These are the key concepts you need to understand to accurately answer the question.

Equilibrium
In a chemical reaction, equilibrium is the state where the rate of the forward reaction equals the rate of the reverse reaction. This doesn't mean the concentrations of reactants and products are equal; instead, they remain constant over time. For the reaction \( \mathrm{PCl}_{5}(g) \rightleftharpoons \mathrm{PCl}_{3}(g)+\mathrm{Cl}_{2}(g) \), equilibrium is dynamic and responds to changes according to Le Chatelier’s Principle. If a change occurs in temperature, concentration, or pressure, the system shifts to counteract the change, while keeping the equilibrium constant \( K \) the same unless the temperature changes.
Endothermic Reaction
An endothermic reaction absorbs heat, indicated by a positive \( \Delta H \). In the case of \( \mathrm{PCl}_{5}(g) \) dissociating into \( \mathrm{PCl}_{3}(g) \) and \( \mathrm{Cl}_{2}(g) \), \( \Delta H^{\circ} = 92.5 \mathrm{~kJ/mol} \). Raising the temperature adds energy to the system. According to Le Chatelier’s Principle, the system will shift towards the endothermic direction, which consumes the added heat. Here, the reaction will shift to the right, increasing the concentration of \( \mathrm{PCl}_{3} \) and \( \mathrm{Cl}_{2} \).

→ **Problem description**:
Using the text on equilibrium and endothermic reactions, answer the following:
(a) Which two rates are equal when a chemical reaction is at equilibrium?
(b) What change must occur for the equilibrium constant to vary?
(c) What value of the enthalpy change is given for the dissociation described under "Endothermic Reaction"?

→ **Records**:
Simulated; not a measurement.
{"material": "Fm-3m ZrO₂(111) on R-3m RbLaS₂(0001)", "family": "junctions of semiconductors and insulators", "design": {"substrate": "RbLaS2", "film": "ZrO2 Fm-3m", "fit": 1}, "method": "One abrupt interface between two stoichiometric slabs in vacuum, at 0 K, with the film strained to the substrate. Indices are on the axes of each space group's standard setting. Each crystal was relaxed beforehand in r²SCAN+rVV10 in VASP. The learned potential PET-MAD ranked its faces and endings, and with D3 chose the arrangement, and but for magnetic metals and some other magnets set the film's thinning and inner displacements and each slab's far face, which DFT holds as they are. r²SCAN+rVV10 in our DFT code (PAW, 480 eV, dipole correction) relaxed up to 6 Å on each side of the interface, and the same atoms of each slab alone, for up to three pairs of endings. The values are those of the pair with the highest work of separation less the cost of its two cuts, which is the potential's less what the bare slabs gain in DFT. Band edges are those of the unstrained bulk crystals in HSE06, plus any spin–orbit shift from r²SCAN in VASP, lined up by the atoms' potentials in each slab's middle, and followed to the interface along any field there.", "check_against_measurements": {"summary": "The valence offsets were compared with published measurements on 103 pairs, whatever face was measured, and the conduction offsets on 40, many of them derived from measured gaps. They were 0.91 and 0.93 eV off (root mean 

"(0/−1)": {"VASP_eV": 3.59, "dft_eV": 3.6, "difference_as_percent_of_the_gap": 0.0}, "(−1/−2)": {"VASP_eV": 3.76, "dft_eV": 3.73, "difference_as_percent_of_the_gap": -0.5}}, "formation_energy_from_the_elements_in_mid_gap": {"VASP_eV": 3.83, "dft_eV": 3.56, "difference_as_percent": -6.9}, "search_by_charge": {"+4": "It found no state more than 0.05 eV lower.", "0": "It found no state more than 0.05 eV lower.", "−1": "It found no state more than 0.05 eV lower.", "−2": "It found no state more than 0.05 eV lower."}}, "g0w0": {"method": "Our DFT code ran G₀W₀ from r²SCAN, without spin–orbit coupling, on the host's own cell, with a k-mesh of 5×5×4, and on the defect's closed shells, with the supercell's 60 sites and one k-point. A closed shell's quasiparticle gives the level with the atoms held, and our own code corrects that for the cell's size, taking its charge as a point. VASP's energy of the relaxation that follows is added where an electron leaves, and subtracted where one arrives. A level that takes several electrons at once is the mean of its steps. These levels weren't converged in the cell's size or checked against measurements, and a d or f level can depend strongly on the functional from which G₀W₀ starts.", "host's_gap_eV": 5.56, "levels": {"(−1/−2)": {"r²SCAN's_level_as_percent_of_HSE06's_gap": 71, "G₀W₀'s_level_above_its_valence_band_eV": 3.88, "as_percent_of_its_gap": 70, "steps": [{"from_charge": -2, "to_charge": -1, "G₀W₀'s_level_with_the_atoms_held_eV": 2.94, "r²SCAN's_relaxation_energy_eV": 1.01, "change_in_a_larger_supercell_eV": -0.06}]}}}}, "HSE06": {"method": {"name": "HSE06 supercell at one k-point, with the atoms relaxed from where r²SCAN left them after a search in PBEsol, and corrected for its size, with r²SCAN's changes of energy in a larger supercell of 120 atoms", "program": "Our DFT code, after the semilocal runs in VASP 6.6.1, with our own scripts for the search, the relaxations and the size correction", "known_error": "As it's run here, against 9 measured levels of interstitials (all in Si or Ge), this method was 0.13 eV off on average, or 12% of the gap (28% at worst), where guessing mid-gap is 26% off. Any that it didn't find in the gap (2) count as at its edge. That missed our pass mark, since it lacked over a fifth of the levels. It gave no value for 1 more. The tests of the method as it's run here weren't blind: the calculation, and our rules for which values count, were refined after results on those cases had been seen, though nothing was fitted to them."}, "values": {"host_band_gap_eV": 5.27, "stable_charges": [4, 2, 0, -1, -2], "transition_levels": [{"charges": "+4/+2", "above_valence_band_eV": 2.96, "below_conduction_band_eV": 2.31}, {"charges": "+2/0", "above_valence_band_eV": 3.0, "below_conduction_band_eV": 2.27}, {"charges": "0/-1", "above_valence_band_eV": 3.64, "below_conduction_band_eV": 1.63}, {"charges": "-1/-2", "above_valence_band_eV": 3.8, "below_conduction_band_eV": 1.47}]}}, "DD-RSH-CAM": {"method": {"name": "DD-RSH-CAM supercell at one k-point, with the atoms relaxed from where r²SCAN left them after a search in PBEsol, and corrected for its size, with r²SCAN's changes of energy in a larger supercell of 120 atoms", "program": "Our DFT code, after the semilocal runs in VASP 6.6.1, with our own scripts for the search, the relaxations and the size correction", "known_error": "As it's run here, against 9 measured levels of interstitials (all in Si or Ge), this method was 0.23 eV off on 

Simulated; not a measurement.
{"series": "dissociative adsorption, as the site's atoms change (reaction: SiH₂Cl₂(g) → SiH₂Cl* + Cl*; crystal: Si₀.₇₅Ge₀.₂₅; face: (001)-2×1; cover of the other sites: H; site: the two atoms of one dimer; strain: that of growth on Si)", "what_changes": "the site's atoms", "about": "These values are gathered from the members' own records, and the series may have further members that aren't given here. A pair of members is compared in the methods that have both. The methods disagree on it if two put it in opposite orders, each by more than any stated margin, and it's otherwise too close to tell if one is within that margin. Signs are counted likewise. A percentage is null where the mean size is within the margin. Agreement between methods doesn't show that they're right.", "quantities": [{"quantity": "the barrier from the lowest earlier minimum on the surface to the saddle, in eV", "methods_and_checks": [{"for": ["at the two atoms of one dimer (bare Ge and bare Ge)"], "about": "Plane-wave PAW DFT on slabs in the DFT code, with no zero-point terms. A learned potential proposed the structures, r²SCAN+rVV10 converged them, and any other method is a single point on those. This sort of step missed our check against measurements. Against 5 measured activation energies of hydrides' and HCl's sticking on Si(001) and Ge(001), with zero-point terms added and the lowest of our mechanisms for each, r²SCAN+rVV10 was off by 0.35 eV on average (132% of their mean size), and too low in each. On the same structures the error was 0.32 eV (121%) in HSE06-D3(BJ), 0.25 eV (94%) in rev-vdW-DF2, 0.24 eV (88%) in RPBE. Of 4 differences over 0.3 eV between those cases, r²SCAN+rVV10 had the right sign in 4, and was off by 0.14 eV (30%) on average. An apparent activation energy of sticking is only a rough measure of the saddle's energy from the gas. RPBE has no dispersion term, so can put a state that dispersion binds, as it does a large adsorbed molecule, far too high. The methods' agreement is therefore also counted without it. A value “on a cluster” is a hybrid's on the slab, corrected to the named method on a cluster that is cut from it, and so isn't independent of that hybrid's."}, {"for": ["at the two atoms of one dimer (bare Si and bare Ge)", "at the two atoms of one dimer (bare Si and bare Si)"], "about": "Plane-wave PAW DFT on slabs in the DFT code, with no zero-point terms. A learned potential proposed the structures, r²SCAN+rVV10 converged them, and any other method is a single point on those. This sort of step missed our check against measurements. Against 5 measured activation energies of hydrides' and HCl's sticking on Si(001) and Ge(001), with zero-point terms added and the lowest of our mechanisms for each, r²SCAN+rVV10 was off by 0.35 eV on average (132% of their mean size), and too low in each. On the same structures the error was 0.32 eV (121%) in HSE06-D3(BJ), 0.25 eV (94%) in rev-vdW-DF2, 0.24 eV (88%) in RPBE. Of 4 differences over 0.3 eV between those cases, r²SCAN+rVV10 had the right sign in 4, and was off by 0.14 eV (30%) on average. An apparent activation energy of sticking is only a rough measure of the saddle's energy from the gas. RPBE has no dispersion term, so can put a state that dispersion binds, as it does a large adsorbed molecule, far too high. The methods' agreement is therefore also counted without it."}], "members": [{"member": "at the two atoms of one dimer (bare Ge and bare Ge)", "r²SCAN+rVV10": 0.32, "HSE06-D3(BJ)": 0.33, "rev-vdW-DF2": 0.43, "RPBE": 0.5, "ωB97M-V on a cluster": 0.47}, {"member": "at the two atoms of one dimer (bare Si and bare Ge)", "note": "Its own record lists a doubt.", "r²SCAN+rVV10": 0.13, "HSE06-D3(BJ)": 0.14, "rev-vdW-DF2": 0.2, "RPBE": 0.21, "ωB97M-V": 0.23}, {"member": "at the two atoms of one dimer (bare Si and bare Si)", "r²SCAN+rVV10": 0.06, "HSE06-D3(BJ)": 0.02, "rev-vdW-DF2": 0.09, "RPBE": 0.1, "ωB97M-V": 0.12}], "agreement": {"margin": 0.03, "all methods but RPBE and ωB97M-V on a cluster": {"on_each_member's_sign": {"agree": 2, "disagree": 0, "too_close_to_tell": 1}, "on_each_pair's_order": {"agree": 3, "disagree": 0}}, "all methods": {"on_each_member's_sign": {"agree": 2, "disagree": 0, "too_close_to_tell": 1}, "on_each_pair's_order": {"agree": 3, "disagree": 0}}, "HSE06-D3(BJ) against r²SCAN+rVV10": {"on_each_member's_sign": {"agree": 2, "disagree": 0, "too_close_to_tell": 1}, "on_each_pair's_order": {"agree": 3, "disagree": 0}, "mean_difference": -0.00667, "mean_absolute_difference_as_percent_of_the_mean_size": 11.8, "mean_absolute_difference_in_changes_between_members_as_percent_of_their_mean_size": 19.2}, "rev-vdW-DF2 against r²SCAN+rVV10": {"on_each_member's_sign": {"agree": 3, "disagree": 0}, "on_each_pair's_order": {"agree": 3, "disagree": 0}, "mean_difference": 0.07, "mean_absolute_difference_as_percent_of_the_mean_size": 41.2, "mean_absolute_difference_in_changes_between_members_as_percent_of_their_mean_size": 30.8}, "ωB97M-V against r²SCAN+rVV10": {"on_each_member's_sign": {"agree": 2, "disagree": 0}, "on_each_pair's_order": {"agree": 1, "disagree": 0}, "mean_difference": 0.08, "mean_absolute_difference_as_percent_of_the_mean_size": 84.2, "mean_absolute_difference_in_changes_between_members_as_percent_of_their_mean_size": 57.1}, "RPBE against r²SCAN+rVV10": {"on_each_member's_sign": {"agree": 3, "disagree": 0}, "on_each_pair's_order": {"agree": 3, "disagree": 0}, "mean_difference": 0.1, "mean_absolute_difference_as_percent_of_the_mean_size": 58.8, "mean_absolute_difference_in_changes_between_members_as_percent_of_their_mean_size": 53.8}}}, {"quantity": "the largest rise on the whole way from the reactants to the products, any desorption included, in eV", "methods_and_checks": [{"for": ["at the two atoms of one dimer (bare Ge and bare Ge)"], "about": "Plane-wave PAW DFT on slabs in the DFT code, with no zero-point terms. A learned potential proposed the structures, r²SCAN+rVV10 converged them, and any other method is a single point on those. This sort of step missed our check against measurements. Against 5 measured activation energies of hydrides' and HCl's sticking on Si(001) and Ge(001), with zero-point terms added and the lowest of our mechanisms for each, r²SCAN+rVV10 was off by 0.35 eV on average (132% of their mean size), and too low in each. On the same structures the error was 0.32 eV (121%) in HSE06-D3(BJ), 0.25 eV (94%) in rev-vdW-DF2, 0.24 eV (88%) in RPBE. Of 4 differences over 0.3 eV between those cases, r²SCAN+rVV10 had the right sign in 4, and was off by 0.14 eV (30%) on average. An apparent activation energy of sticking is only a rough measure of the saddle's energy from the gas. RPBE has no dispersion term, so can put a state that dispersion binds, as it does a large adsorbed molecule, far too high. The methods' agreement is therefore also counted without it. A value “on a cluster” is a hybrid's on the slab, corrected to the named method on a cluster that is cut from it, and so isn't independent of that hybrid's."}, {"for": ["at the two atoms of one dimer (bare Si and bare Ge)", "at the two atoms of one dimer (bare Si and bare Si)"], "about": "Plane-wave PAW DFT on slabs in the DFT code, with no zero-point terms. A learned potential proposed the structures, r²SCAN+rVV10 converged them, and any other method is a single point on those. This sort of step missed our check against measurements. Against 5 measured activation energies of hydrides' and HCl's sticking on Si(001) and Ge(001), with zero-point terms added and the lowest of our mechanisms for each, r²SCAN+rVV10 was off by 0.35 eV on average (132% of their mean size), and too low in each. On the same structures the error was 0.32 eV (121%) in HSE06-D3(BJ), 0.25 eV (94%) in rev-vdW-DF2, 0.24 eV (88%) in RPBE. Of 4 differences over 0.3 eV between those cases, r²SCAN+rVV10 had the right sign in 4, and was off by 0.14 eV (30%) on average. An apparent activation energy of sticking is only a rough measure of the saddle's energy from the gas. RPBE has no dispersion term, so can put a state that dispersion binds, as it does a large adsorbed molecule, far too high. The methods' agreement is therefore also counted without it."}], "members": [{"member": "at the two atoms of one dimer (bare Ge and bare Ge)", "r²SCAN+rVV10": 0.32, "HSE06-D3(BJ)": 0.33, "rev-vdW-DF2": 0.43, "RPBE": 0.58, "ωB97M-V on a cluster": 0.47}, {"member": "at the two atoms of one dimer (bare Si and bare Ge)", "note": "Its own record lists a doubt.", "r²SCAN+rVV10": 0.13, "HSE06-D3(BJ)": 0.14, "rev-vdW-DF2": 0.2, "RPBE": 0.35, "ωB97M-V": 0.23}, {"member": "at the two atoms of one dimer (bare Si and bare Si)", "r²SCAN+rVV10": 0.06, "HSE06-D3(BJ)": 0.02, "rev-vdW-DF2": 0.09, "RPBE": 0.23, "ωB97M-V": 0.12}], "agreement": {"margin": 0.03, "all methods but RPBE and ωB97M-V on a cluster": {"on_each_member's_sign": {"agree": 2, "disagree": 0, "too_close_to_tell": 1}, "on_each_pair's_order": {"agree": 3, "disagree": 0}}, "all methods": {"on_each_member's_sign": {"agree": 2, "disagree": 0, "too_close_to_tell": 1}, "on_each_pair's_order": {"agree": 3, "disagree": 0}}, "HSE06-D3(BJ) against r²SCAN+rVV10": {"on_each_member's_sign": {"agree": 2, "disagree": 0, "too_close_to_tell": 1}, "on_each_pair's_order": {"agree": 3, "disagree": 0}, "mean_difference": -0.00667, "mean_absolute_difference_as_percent_of_the_mean_size": 11.8, "mean_absolute_difference_in_changes_between_members_as_percent_of_their_mean_size": 19.2}, "rev-vdW-DF2 against r²SCAN+rVV10": {"on_each_member's_sign": {"agree": 3, "disagree": 0}, "on_each_pair's_order": {"agree": 3, "disagree": 0}, "mean_difference": 0.07, "mean_absolute_difference_as_percent_of_the_mean_size": 41.2, "mean_absolute_difference_in_changes_between_members_as_percent_of_their_mean_size": 30.8}, "ωB97M-V against r²SCAN+rVV10": {"on_each_member's_sign": {"agree": 2, "disagree": 0}, "on_each_pair's_order": {"agree": 1, "disagree": 0}, "mean_difference": 0.08, "mean_absolute_difference_as_percent_of_the_mean_size": 84.2, "mean_absolute_difference_in_changes_between_members_as_percent_of_their_mean_size": 57.1}, "RPBE against r²SCAN+rVV10": {"on_each_member's_sign": {"agree": 3, "disagree": 0}, "on_each_pair's_order": {"agree": 3, "disagree": 0}, "mean_difference": 0.217, "mean_absolute_difference_as_percent_of_the_mean_size": 127.5, "mean_absolute_difference_in_changes_between_members_as_percent_of_their_mean_size": 34.6}}}, {"quantity": "the saddle's energy from the gas, in eV", "methods_and_checks": [{"for": ["at the two atoms of one dimer (bare Ge and bare Ge)"], "about": "Plane-wave PAW DFT on slabs in the DFT code, with no zero-point terms. A learned potential proposed the structures, r²SCAN+rVV10 converged them, and any other method is a single point on those. This sort of step missed our check against measurements. Against 5 measured activation energies of hydrides' and HCl's sticking on Si(001) and Ge(001), with zero-point terms added and the lowest of our mechanisms for each, r²SCAN+rVV10 was off by 0.35 eV on average (132% of their mean size), and too low in each. On the same structures the error was 0.32 eV (121%) in HSE06-D3(BJ), 0.25 eV (94%) in rev-vdW-DF2, 0.24 eV (88%) in RPBE. Of 4 differences over 0.3 eV between those cases, r²SCAN+rVV10 had the right sign in 4, and was off by 0.14 eV (30%) on average. An apparent activation energy of sticking is only a rough measure of the saddle's energy from the gas. RPBE has no dispersion term, so can put a state that dispersion binds, as it does a large adsorbed molecule, far too high. The methods' agreement is therefore also counted without it. A value “on a cluster” is a hybrid's on the slab, corrected to the named method on a cluster that is cut from it, and so isn't independent of that hybrid's."}, {"for": ["at the two atoms of one dimer (bare Si and bare Ge)", "at the two atoms of one dimer (bare Si and bare Si)"], "about": "Plane-wave PAW DFT on slabs in the DFT code, with no zero-point terms. A learned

→ **Task answer**:
(a) The rate of the forward reaction and the rate of the reverse reaction.
(b) A change in temperature.
(c) 92.5 kJ/mol.